YOUR OBJECTIVE: According to the graph theory notes, when are two faces adjacent?

##### EXTRACT TO READ

A graph is bipartite if and only if it has no odd cycles.
Proof:$(\implies)$
Let us assume that a graph $G$ is bipartite. From Lemma 5.3.1, we know that an odd cycle is not bipartite. Thus, we know that graph $G$ can not have odd cycles.
Hence Proved.
$(\impliedby)$
We need to prove that If a graph has no odd cycles, then it is bipartite.
We can alternatively also prove the contrapositive: If a graph is not bipartite, then it has an odd cycle.
Let us assume that the graph $G$ is not bipartite. Since the graph $G$ is not bipartite, at least one of its components $H$ is not bipartite. Since $H$ is a component (is connected), we know that there exists a spanning tree $T$ inside $H$. We know that trees are bipartite, so we can create a bipartition $A, B$ of $T$. Since $H$ is not bipartite, we know that $(A, B)$ is not a bipartition of $H$. Thus, we know that there exists an edge $u, v$ in $H$ such that both $u$ and $v$ are in $A$ or both are in $B$. Since we can swap when needed, let us take $A$ for now.
Since $T$ is spanning and connected, there must exist a $u, v$ path $P$ in $T$ of the form $u, x_1, x_2, x_3, \dots, x_n, v$. Note that since $u$ is in the partition $A$ and $T$ is bipartite, $x_1, x_2, x_3, \dots, x_n$ must alternate between $B$ and $A$. We can also notice that all $x_i$ where $i$ is even are in $A$ and all $x_i$ where $i$ is odd are in $B$. Since $v$ is in $A$, we know that $x_n$ must be in $B$. Thus, $n$ is odd! Adding $u$ and $v$, the $u, v$ path comes out to have $n + 2$ vertices (which is also odd).
Now, consider the cycle created by $P$ and the edge $uv$. This cycle would look something like this: $u, x_1, x_2, \dots, x_n, v, u$. Since $n$ is odd, we know that the cycle has even vertices, and is thus of odd length. Thus, the graph has an odd cycle. Hence Proved.
Planar Graphs
A graph $G$ is planar if it has a drawing in the plane so that its edges intersect only at their ends, and so that no two vertices coincide. The actual drawing is called a planar embedding of $G$, or a planar map
Face
A face of a planar embedding is a connected region on the plane (not separated by the edges).
Boundary
A boundary of a face is a subgraph of all vertices and edges that touch the face. Two faces are adjacent if they share at least one edge in their boundaries.
Boundary Walk
For a connected planar embedding, the boundary walk of a face is a closed walk once around the perimeter of the face boundary. The degree of a face is $f$ is the length of its boundary walk, denoted by $deg(f)$.

##########
##### EXCERPTED DATA

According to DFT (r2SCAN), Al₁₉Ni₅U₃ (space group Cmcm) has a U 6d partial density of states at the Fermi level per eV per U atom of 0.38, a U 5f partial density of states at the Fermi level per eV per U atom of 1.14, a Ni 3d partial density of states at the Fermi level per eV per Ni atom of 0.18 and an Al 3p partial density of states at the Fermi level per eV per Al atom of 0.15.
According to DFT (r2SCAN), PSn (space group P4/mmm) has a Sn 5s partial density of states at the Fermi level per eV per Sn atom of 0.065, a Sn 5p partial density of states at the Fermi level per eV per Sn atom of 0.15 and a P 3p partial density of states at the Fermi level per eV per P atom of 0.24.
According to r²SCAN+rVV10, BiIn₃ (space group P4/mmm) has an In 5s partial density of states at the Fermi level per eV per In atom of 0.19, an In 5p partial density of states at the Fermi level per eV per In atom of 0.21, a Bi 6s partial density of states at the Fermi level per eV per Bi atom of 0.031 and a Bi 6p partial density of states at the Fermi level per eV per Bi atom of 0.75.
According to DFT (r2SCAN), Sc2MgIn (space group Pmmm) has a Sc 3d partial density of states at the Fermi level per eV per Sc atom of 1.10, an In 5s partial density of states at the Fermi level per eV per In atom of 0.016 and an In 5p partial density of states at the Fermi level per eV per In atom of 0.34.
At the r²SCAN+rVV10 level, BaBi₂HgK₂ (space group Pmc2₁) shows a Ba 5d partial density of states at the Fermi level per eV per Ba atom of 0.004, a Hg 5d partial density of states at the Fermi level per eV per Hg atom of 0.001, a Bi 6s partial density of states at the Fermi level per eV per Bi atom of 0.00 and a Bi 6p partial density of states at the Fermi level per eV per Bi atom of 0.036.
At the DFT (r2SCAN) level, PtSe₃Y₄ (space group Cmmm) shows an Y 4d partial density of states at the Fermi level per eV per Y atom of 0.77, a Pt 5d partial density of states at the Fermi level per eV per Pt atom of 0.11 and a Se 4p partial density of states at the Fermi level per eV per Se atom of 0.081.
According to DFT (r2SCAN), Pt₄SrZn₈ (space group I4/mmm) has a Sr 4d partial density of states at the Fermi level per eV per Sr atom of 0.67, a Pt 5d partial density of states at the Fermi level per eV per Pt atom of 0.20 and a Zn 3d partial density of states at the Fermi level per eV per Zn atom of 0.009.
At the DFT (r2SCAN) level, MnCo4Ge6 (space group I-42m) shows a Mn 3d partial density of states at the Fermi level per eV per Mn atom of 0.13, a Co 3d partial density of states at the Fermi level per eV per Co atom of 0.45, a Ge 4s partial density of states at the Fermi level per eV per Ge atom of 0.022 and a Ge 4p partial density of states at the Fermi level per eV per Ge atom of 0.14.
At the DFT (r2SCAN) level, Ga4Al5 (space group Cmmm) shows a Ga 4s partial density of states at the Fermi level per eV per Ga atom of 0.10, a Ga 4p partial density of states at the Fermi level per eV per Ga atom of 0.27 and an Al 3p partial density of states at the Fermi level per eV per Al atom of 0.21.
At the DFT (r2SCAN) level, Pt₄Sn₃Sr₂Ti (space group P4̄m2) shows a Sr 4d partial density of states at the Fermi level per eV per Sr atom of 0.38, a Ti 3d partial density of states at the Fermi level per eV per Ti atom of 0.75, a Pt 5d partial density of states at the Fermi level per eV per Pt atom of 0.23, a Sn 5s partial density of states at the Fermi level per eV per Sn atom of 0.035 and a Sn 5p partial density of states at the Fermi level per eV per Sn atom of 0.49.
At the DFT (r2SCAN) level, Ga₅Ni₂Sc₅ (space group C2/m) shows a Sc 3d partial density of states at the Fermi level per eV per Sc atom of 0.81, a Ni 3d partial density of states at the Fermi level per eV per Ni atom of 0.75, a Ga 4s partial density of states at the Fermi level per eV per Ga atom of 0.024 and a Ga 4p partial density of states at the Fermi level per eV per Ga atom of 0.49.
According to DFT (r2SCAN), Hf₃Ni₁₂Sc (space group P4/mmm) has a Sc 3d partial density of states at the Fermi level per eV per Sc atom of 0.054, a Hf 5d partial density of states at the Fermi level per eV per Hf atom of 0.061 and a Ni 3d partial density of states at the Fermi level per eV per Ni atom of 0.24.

##########

WRITTEN ANSWER: Two faces are adjacent if they share at least one edge in their boundaries.